There are those that are intrinsic to artificial intelligence methodology such as: fuzzy logic, robotics, discrimination nets, pattern matching, knowledge representation, frames, schemata, semantic network, relational databases, searching methods, zero-sum games theory, logical reasoning methods, probabilistic reasoning, learning methods, natural language understanding, image formation and acquisition, connectedness, cellular logic, problem solving techniques, means-end analysis, geometric reasoning system, algebraic reasoning system.

If your education is multidisciplinary you may catalog the above methods according to specialty disciplines such as: artificial intelligence, robotics, econometrics, marketing, human factors, industrial engineering, other engineering majors, psychology or mathematics.

The most logical grouping is along the purpose, input, process/procedure, and output/product of the method, otherwise it would be impossible to define and understand any method.
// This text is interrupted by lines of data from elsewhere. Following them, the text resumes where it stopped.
Calculated properties

tetragonal Fr$_2$TaOCl$_5$ (No. 107) by PBEsol (remark: doubtful) -> direction-averaged hole mass m$_h$ (harmonic mean) 1.925 m₀
monoclinic MgHgZn$_2$Se$_4$ (No. 8) by PBEsol -> direction-averaged hole mass m$_h$ (harmonic mean) 0.277 m₀, shear modulus (VRH average) 19.29 GPa, polycrystalline Young's modulus (Hill) 51.82 GPa, VRH Poisson's ratio 0.343, polycrystalline longitudinal elastic wave velocity v$_l$ 3.792 km/s, polycrystalline shear wave velocity 1.852 km/s
cubic NaBa$_2$O$_6$At (No. 225) by HSE06 (remark: doubtful) -> direction-averaged hole mass m$_h$ (harmonic mean) 1.737 m₀
Rb2KAg3C6 (C2/m) by TM -> direction-averaged hole mass m$_h$ (harmonic mean) 1.019 m₀, enthalpy of mixing ΔH$_{mix}$ from the P4/mmm end members KAgC$_2$ and RbAgC$_2$ 2.849 meV atom⁻¹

| Formula | Symmetry | Case | Method | Zero-phonon line for hole capture in charge state 0 [eV] | Structural relaxation energy after a defect of charge 0 captures a hole [eV] | Average phonon energy for hole capture in charge state 0 [meV] | HR factor S, lower limit (h⁺ capture, charge state 0) | Classical activation barrier to radiationless hole capture at a centre of charge 0 [eV] | Photoluminescence peak energy for radiative recombination of a valence-band hole with the defect in charge state 0 [eV] |
|---|---|---|---|---|---|---|---|---|---|
| KCu2NbSe4 | Ama2, orthorhombic | point defect W_Nb | r2SCAN+rVV10 with HSE06 band edges | 1.36 | 0.18 | 27 | 6.8 | 1.89 | 1.18 |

First-principles data

[r²SCAN] tetragonal CaLa2CSn (P4/mmm), neutral interstitial N atom, 30-site supercell, all Δμ = 0 relative to the elemental phases: defect formation energy = -0.51 eV
[HSE] tetragonal Au6CaGe2 (P4/mmm), neutral Ca self-interstitial, 36-site supercell, all Δμ = 0 relative to the elemental phases (remark: doubtful: it includes the strain energy of another functional's geometry): defect formation energy = 0.41 eV
[rVV10] BiIn3Sb2Te9 (P1), neutral Te vacancy (site 3 of 9), 30-atom cell, from the pure elements: defect formation energy = 1.15 eV
[HSE] tetragonal CoRuSc6 (I4/mmm), neutral missing Co atom, 32-site supercell, all Δμ = 0 relative to the elemental phases (remark: doubtful: it includes the strain energy of another functional's geometry): defect formation energy = 1.68 eV
[GGA-PBEsol] tetragonal Ga4Pt3IrSr2 (P-4m2), neutral Ga on the Pt site (4-fold site), 30-site supercell, all Δμ = 0 relative to the elemental phases (remark: doubtful: it relaxed to a cell whose proportions differ from the given one's by over 8%): defect formation energy = 1.45 eV
[SOGGA] YScCSe (R3m), neutral Xe interstitial, 64-atom cell, from the pure elements (remark: doubtful: it includes the strain energy of another functional's geometry): defect formation energy = 6.74 eV
[GGA-PBEsol] Sc3C2Sb (P63/mmc), neutral Sc vacancy (6-fold site), 36-atom cell, from the pure elements: defect formation energy = 8.44 eV
[rVV10] orthorhombic W3NbS2Se6 (Imm2), neutral missing Se atom (site 1 of 3), 24-site supercell, all Δμ = 0 relative to the elemental phases: defect formation energy = 2.56 eV
[r²SCAN] Cd4SSe2Te (R3m), neutral S-on-Se antisite (site 1 of 2), 32-atom cell, from the pure elements: defect formation energy = -0.02 eV
[PET-OMat-S (machine-learned potential)] monoclinic CsSiTe3 (Cc), neutral missing Si atom (site 1 of 2), 40-site supercell, all Δμ = 0 relative to the elemental phases: defect formation energy = 1.13 eV
[PET-OMat-S (machine-learned potential)] trigonal Al2InPSb2 (P3m1), neutral missing P atom, 54-site supercell, all Δμ = 0 relative to the elemental phases: defect formation energy = 1.49 eV
[DFT-LDA] monoclinic HgCd4MgS6 (Cm), neutral missing S atom (site 6 of 6), 36-site supercell, all Δμ = 0 relative to the elemental phases (remark: doubtful: it includes the strain energy of another functional's geometry): defect formation energy = 3.14 eV
[r²SCAN] tetragonal Pt2CaB2C (I4/mmm), neutral Pt self-interstitial, 30-site supercell, all Δμ = 0 relative to the elemental phases: defect formation energy = 3.15 eV
[GGA-PBEsol] orthorhombic V3NbTa4C8 (Pmm2), neutral missing C atom (site 3 of 6), 32-site supercell, all Δμ = 0 relative to the elemental phases: defect formation energy = 0.14 eV
[r²SCAN] monoclinic GaInPSb (Cm), neutral missing Ga atom (next to 3 P and 1 Sb), 36-site supercell, all Δμ = 0 relative to the elemental phases: defect formation energy = 3.31 eV
[GGA-PBEsol] tetragonal ZrY2P3 (I4/mmm), neutral Zr self-interstitial, 30-site supercell, all Δμ = 0 relative to the elemental phases: defect formation energy = 3.51 eV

Simulation summary

| crystal | symmetry | system | method | surface energy [J/m2] |
|---|---|---|---|---|
| Na8Tl7Ni8GeF48 | C2 | (001) surface | r2SCAN meta-GGA | 0.28 |
| KTiIO6 | P312 | (0001) surface | r2SCAN meta-GGA | 0.36 |
| Ir<sub>2</sub>Hf<sub>3</sub>Y(1 0 2) surface | Pmc2<sub>1</sub> | - | r2SCAN meta-GGA | 1.81 |
| Cu8In7AlSe8S8 | C2 | (021) surface | r2SCAN meta-GGA | 0.46 |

Formula  Symmetry  Theory  Formation energy per atom [eV atom⁻¹]
orthorhombic K2PtAs2  #63  r²SCAN+rVV10  -0.60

Sc4CoZnGa2 (#166), Zn_Co× center, 32-atom cell, chemical potentials of the pure elements | PBEsol | defect formation energy: -0.28 eV
SnSi3C2Ge2 (#6), Sn_Si× center (site 5 of 6), 32-atom cell, chemical potentials of the pure elements | r2SCAN | defect formation energy: 1.04 eV
SrPd6In6 (C2/m), neutral In vacancy (site 1 of 3), 26-atom cell, from the pure elements | HSE06 (remark: doubtful: it includes the strain energy of another functional's geometry) | defect formation energy: 0.20 eV
ScAsTe (P4/nmm), neutral As-on-Sc antisite, 24-atom cell, from the pure elements | r2SCAN (remark: doubtful) | defect formation energy: 4.67 eV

Calculated properties

## MnCaCs2F6 in Fm-3m
HSE results
cell length a: 8.889 Å

## Al4PdAg3Mg2 in P1
AM05 results
remark: doubtful: it includes the strain energy of another functional's geometry
mixing energy relative to MgAg2Al2 and MgPd2Al2 in the C2/m structure: -6.674 meV per atom

## MnNi3La2Ge4 in P-4m2, Al dopant on a Ge site (Al_Ge) (site 1 of 3), substituted fraction x = 1/16
r²SCAN+rVV10 results
substitution energy: 0.08 eV

## Sn3Ge2Si in I-4m2
r²SCAN results
cell volume per atom: 28.2 Å³ per atom

## kotulskite (palladium monotelluride), (10-10) face, 14.4 Å thick film
LDA results
WF: 5.05 eV

## titanite-type CaGe2O5 in C2/c, Cu dopant on a Ge site (Cu_Ge) (4-fold site), substituted fraction x = 1/8
MS0 results
total spin magnetic moment of the cell: 3 Bohr magnetons
max. atomic spin moment m_s: 1.013 Bohr magnetons

## Zr2I2BrCl in P1
PET-OMat-S+D3(BJ) (machine-learned potential) results
bulk elastic modulus: 27 GPa

## cesium hexachlorostannate (Cs2SnCl6) in P-3m1
HSE results
calculated largest gap near E_F: 4.139 eV
calculated HOMO-LUMO gap: 4.139 eV
experimental value: Cs2SnCl6 (cubic vacancy-ordered double perovskite, Fm-3m): optical gap = 3.97 eV (powder, UV-visible reflectance/absorption)

## La3AgAl3Ge2 in P31m, neutral Al interstitial, 27-atom cell, from the pure elements
r²SCAN results
formation enthalpy: 2.48 eV

## CoRhCaP2 in I-4m2, neutral P on the Rh site (P_Rh), 25-atom host supercell, chemical potentials taken from the elemental phases
r²SCAN results
formation enthalpy: 3.40 eV

## (101) Pd5ZrCa4 surface in P4/mmm, 10.1 Å thick film
r²SCAN+D3(BJ)-ATM results
WF: 3.45 eV

## (100) Sr2Ca2SbBiO surface in I4mm, 9.5 Å thick film
GGA-PBEsol results
surface formation energy: 0.90 J m⁻²

## (110) Al3CuAg3 surface in I4mm, 6.3 Å thick film
MACE-MPA-0 (machine-learned potential) results
surface formation energy: 0.86 J m⁻²

## (010) YCaO2Cl surface in C2/m, 7.9 Å thick film
SevenNet-l3i5 (machine-learned potential) results
surface formation energy: 0.70 J m⁻²

## TiPt2CuAl2 in P2/m, (110) surface, 11.3 Å film
HSEsol results
calculated electronic band gap: 0.00 eV

## TaMo2 in P4/mmm, (110) surface, 9.0 Å film
vdW-DF3-opt1 results
remark: doubtful: it includes the strain energy of another functional's geometry
surface formation energy: 3.10 J m⁻²

## (10-10) AlNiTh surface in P-62m, 18.0 Å thick film
rVV10 results
remark: doubtful: it includes the strain energy of another functional's geometry
surface formation energy: 1.62 J m⁻²

## aluminum vanadate (AlVO4) in Pnc2, neutral Al on the vanadium site (Al_V), supercell of 24 atoms
HSE results
average nearest-neighbor outward relaxation at the defect site: 0.081 Å
maximum host-atom displacement Δr_max: 0.143 Å

## In3AsS3 in Cm
r²SCAN results
formation energy per atom: -0.62 eV per atom

## In8PdY2 in P4/mmm, Ag dopant on an In site (Ag_In) (site 1 of 3), substituted fraction x = 1/24
SG4 results
density of states N(E) averaged over approximately E_F ± 0.4 eV: 0.375 states/eV per atom

## SnW4S10 in Cm, 2D sheet, layer number N = 1
GAM results
valence band maximum below the vacuum level: 5.45 eV

## FeSrB in P4/nmm, Na dopant on a Sr site (Na_Sr), substituted fraction x = 1/8
PBEsol+DMFT results
largest lasting magnetic moment of any d shell in the paramagnetic regime: 0.566 Bohr magnetons
largest unscreened (instantaneous) d-shell local moment: 1.744 Bohr magnetons

## OsCs2O2F4 in C2/m, neutral native F interstitial (F_i), 36-atom host supercell, chemical potentials taken from the elemental phases
r²SCAN results
remark: doubtful
formation enthalpy: -0.54 eV

## (100) Ni8Pt2Fe surface in C2/m, 6.2 Å thick film
HISS results
remark: doubtful: the cells may be in different spin or electronic states, so their differences needn't come from the stated change
density of states N(E) averaged over approximately E_F ± 0.2 eV: 0.214 states/eV per atom
DOS spin polarization near E_F: -2.11 %
max. atomic spin moment m_s: 3.433 Bohr magnetons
DFT results

According to PET-MAD-S 1.6 (machine-learned potential), GaInPSb (space group Pmm2) (+1.6% biaxial strain in the (010) plane) has an energy difference ΔE with respect to the unstrained lattice of 4.672 meV/atom and a half-trace of the in-plane stress tensor (compression negative) of 1.692 GPa.
According to PET-OMat-S (machine-learned potential), In$_5$PSb$_4$ (space group R3m) (+2.25% shear strain between [0001] and [1-100]) has an energy difference ΔE with respect to the unstrained lattice of 0.783 meV/atom and a shear stress of 0.344 GPa.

DFT results

Mn2FeZnC [P4/mmm]
functional: DFT (r2SCAN)
bulk resistivity times mean free path along the axis where the product is largest: 25.8 ×10⁻¹⁶ Ω m²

a collision-limit estimate on r²SCAN-D4//PBE0-D3(BJ) predicts that the gas-phase reaction BH2(tBu) → BH2 + tBu (remark: not checked against measurements) has a log10 of an upper bound on the high-pressure rate constant in s⁻¹ (200 °C) of -21.2, a log10 of an upper bound on the high-pressure rate constant in s⁻¹ (300 °C) of -14.2 and a log10 of an upper bound on the high-pressure rate constant in s⁻¹ (400 °C) of -9.3.

LAK on r²SCAN geometries predicts that an In atom (neighbours O at 2.09, 2.17, 2.21 and 2.26 Å; nearest metal Zn at 3.01 Å; 2.01 Å from the defect) with the most spin in its sphere at an O vacancy (charge +1; the missing O was bonded to 2 In and 1 Zn; nearest metals In at 2.0 Å, Zn at 2.1 Å, In at 2.2 Å, In at 3.1 Å and In at 3.3 Å) in a-InZnO (In:Zn = 1:1) (remark: a learned potential made the glass; it may ionize in a larger cell; this form is never the stable one in HSE06) has a net s spin on the atom (in its PAW sphere) of 0.115 electrons, a net p spin on the atom (in its PAW sphere) of 0.090 electrons and a net d spin on the atom (in its PAW sphere) of -0.001 electrons.

r2SCAN gives the complex formed by a substitutional Ru dopant and a lattice vacancy (RuCu–VCu) in Cu (ground-state configuration along the migration path) (remark: a rival form or path lies close; the same calculation in PBEsol missed its lab check) a lowest principal value of the elastic dipole (positive if it expands the crystal) of -1.0 eV, a middle principal value of the elastic dipole (positive if it expands the crystal) of -1.0 eV and a highest principal value of the elastic dipole (positive if it expands the crystal) of -0.8 eV.

transition-state theory on r²SCAN+rVV10 gives one H2O molecule in P-doped amorphous SiO2 (PSG) with eight Si atoms for every P atom (simulation cell Si₃₂P₄O₇₄) (diffusion bottleneck of a single cell, in an Si6P1O7 ring, centered 2.32 Å from the closest atom of the guest-free glass, closest contact d(H–O) = 2.05 Å) (remark: not checked against measurements; the glass is a bond-switching model; may hold only below about 10^4 Pa; one of the path's saddles is unconfirmed, so the barrier may be too low; uncertain by an order of magnitude or more; a real film may be far more permeable) a log10 of the permeability in mol/(m s Pa) (that cell's, dilute gas, 25 °C) of -16.2.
Simulation summary

r²SCAN with semicore states predicts that an O atom (bonded to 1 Ga and 3 Zn at 1.89 to 2.04 Å) in amorphous InGaZnO$_{4}$ quenched at 270 K/ps (defect-free, quenched sample 4) (remark: such values missed their lab check; a learned potential made the glass) has a ¹⁷O quadrupolar coupling constant C_Q of -2.08 MHz.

First-principles data

According to r2SCAN, Cd2PdRhLi4 (P-4m2) has a volume of 16 Å³ per atom.

At the r2SCAN level, Al2CuIr2NiTi2 (P-4m2) shows a volume of 14 Å³ per atom.

At the r2SCAN level, Mg7In3 (C2/m) shows a volume of 22 Å³ per atom.

According to r2SCAN, Zn5Sc6 (Immm) has a volume of 20 Å³ per atom.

First-principles data

gaseous CuH(P(CH3)3) by ωB97X-D3(BJ) -> dipole moment 7.26 D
Calculations on Y2InAl2 (space group Cmmm, no. 65) with DFT (r2SCAN) yield a Re(ε) at 633 nm of 0.92 and an Im(ε) at 633 nm of 24.
Calculations on Ba3Sr3Sb2As4 (space group P-62m, no. 189) with r2SCAN+rVV10 yield a VB1–VB2 splitting of 0.00 eV.
With DFT (r2SCAN), we obtain for YNi2In3 (space group P6/mmm) a principal EFG component Vzz at the Y site of 3.44 ×10²¹ V/m², a η of the EFG at Y of 0.00, a principal EFG component Vzz at the Ni site of 1.16 ×10²¹ V/m², a η of the EFG at Ni of 0.00, a magnitude of e²qQ/h at the Ni site of 4.54 MHz and a highest-frequency Ni NQR line of 2.27 MHz.
Calculations on Sc4NiAl3 (space group P4/mmm, no. 123) with DFT (r2SCAN) yield a bulk modulus B of 88 GPa.
Calculations on Sr3Al2Sn3 (space group Cmcm, no. 63) with DFT (r2SCAN) yield a R at λ = 450 nm of 54 %, a R at λ = 550 nm of 50 %, a R at λ = 633 nm of 47 % and a R at λ = 650 nm of 46 %.
Calculations on Cs2UAs2S6 (space group C2/m, no. 12) with r2SCAN+rVV10 yield a conduction-band density-of-states effective mass of 31 m₀, a conduction band effective density of states Nc at 300 K of 4.4e+21 cm⁻³, an energy difference between the first and second conduction bands of 0.00 eV, a hole eff. mass of 1.6 m₀, a hole density-of-states effective mass of 3.5 m₀ and a NV (300 K) of 1.6e+20 cm⁻³.
Calculations on Ca2BiVO6 (space group Cmc21, no. 36) with DFT (r2SCAN) yield a me* along a of 7.2 m₀, an electron effective mass me* along the c direction of 17 m₀ and an effective electron mass in the b direction of 44 m₀.
Calculations on HfP2O6F2 (space group P-3m1, no. 164) with r2SCAN+rVV10 yield a VB1–VB2 splitting of 0.34 eV.
Calculations on BaZn3(CO3)4 (space group R32, no. 155) with r2SCAN shifted to the HSE06 gap yield a direct absorption onset at α = 1 μm⁻¹ of 6.71 eV, a theoretical energy difference ΔE (absorption onset minus band gap) of 0.81 eV, a direct absorption onset at α = 10 μm⁻¹ of 7.20 eV, a direct-transition absorption coefficient α(589 nm) of 0.00 per μm and an ideal solar cell efficiency η (thickness L = 0.5 μm, direct absorption) of 0.0 %.
With DFT (r2SCAN), we obtain for SrBi6V4O20 (space group P-1, no. 2) an elastic constant C45 of 7.9 GPa, an elastic constant C46 of 3.5 GPa and an elastic constant C56 of 6.8 GPa.
With DFT (r2SCAN), we obtain for Sc4Au3Ga (space group R-3m, no. 166) a Ga 4p orbital occupancy per atom of 2.8 and an occupied Ga 4p band center relative to the Fermi level of -2.50 eV.
Calculations on RhPt14Sb (space group Cmmm, no. 65) with DFT (r2SCAN) yield a Fermi-level DOS projected onto Rh 4d orbitals (per eV per Rh atom) of 1.41, a Fermi-level DOS projected onto Pt 5d orbitals (per eV per Pt atom) of 0.99, a Fermi-level DOS projected onto Sb 5s orbitals (per eV per Sb atom) of 0.13 and a Fermi-level DOS projected onto Sb 5p orbitals (per eV per Sb atom) of 0.17.
Calculations on Na3FeTe2O9 (space group C2/m, no. 12) with r2SCAN+U yield a ΔEf of -1.50 eV/atom.
With DFT (r2SCAN), we obtain for Mg2Pd4Cu2B (space group I4/mmm, no. 139) a R at λ = 450 nm of 48 %, a R at λ = 550 nm of 61 %, a R at λ = 633 nm of 62 % and a R at λ = 650 nm of 61 %.
With DFT (r2SCAN), we obtain for EuSnF7 (space group P21, no. 4) a modulus of the Eu atomic spin moment with SO coupling of 5.83 μB and a net spin moment with SOC of 5.97 μB per formula unit.
Calculations on VFeNiPt (space group I-4m2, no. 119) with DFT (r2SCAN) yield a principal EFG component Vzz at the Ni site of -2.07 ×10²¹ V/m², a η of the EFG at Ni of 0.00, a magnitude of e²qQ/h at the Ni site of 8.11 MHz and a highest-frequency Ni NQR line of 4.06 MHz.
Simulation summary

| formula | space group | functional | mean bond length between the Cu site and its 9 nearest neighbours [Å] |
|---|---|---|---|
| Cu₂SrSe₂ | No. 15 | DFT (PBEsol) | 3.004 |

According to GFN1-xTB (tight binding), CGeSi4 (Imm2) has a θ_D from elastic constants of 540.9 K.

At the GGA-PBE level, TaLi2PO6 (R-3, #148) shows a θ_D from elastic constants of 728.5 K.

Methods could be used to analyze systems, provide heuristic data about human performance, make predictions, generate subjective data, discover the cause and effects of the main factors, or evaluate the human-machine performance of products or systems.

The inputs could be qualitative or quantitative such as declarative data, categorical, or numerical generated from structured observations, records, interviews, questionnaires, computer generated or outputs from prior methods.

The outputs could be point data, behavioral trends, graphical in nature, context specific, generic, or reduction in alternatives.

The process could be a creative graphical or pictorial model, logical hierarchy or in network alternative, operational, empirical, informal, or systematic.

You may also group these methods according to their mathematical branches such as algebraic, probabilistic, or geometric.

You may collect them as to their deterministic, statistical sampling methods and probabilistic characters.

You may differentiate the methods as belonging to categorical, ordinal, discrete or continuous measurements.

You may wish to investigate the methods as parametric, non parametric, distribution free population or normally distributed.

You may separate them on their representation forms such as verbal, graphical, pictorial, or in table.

You may discriminate them on heuristic, observational, or experimental scientific values.

You may bundle these methods on qualitative or quantitative values.

You may as well separate them on their historical values or modern techniques based on newer technologies.

You may select them as to their state of the art methods such as ancient methods that new information and new paradigms have refuted their validity or recently developed.

You may define the methods as those digitally or analytically amenable for solving problems.

You may choose to draw several lists of those methods that are economically sounds, esoteric, or just plainly fuzzy sounding.

You may opt to differentiate these methods on requiring high level of mathematical reasoning that are out of your capability and those that can be comprehended through persistent efforts.

You could as well sort them according to which ones fit nicely into the courses that you have already taken, but failed to recollect that they were indeed methods worth acquiring for your career.

You may use any of these taxonomies to answer an optional exam question with no guarantees that you might get a substantial grade.

It would be interesting to collect statistics on how often these methods are being used, by whom, for what rational and by which line of business and by which universities.

It would be interesting to translate these methods into Arabic, Chinese, Japanese, Hindu, or Russian.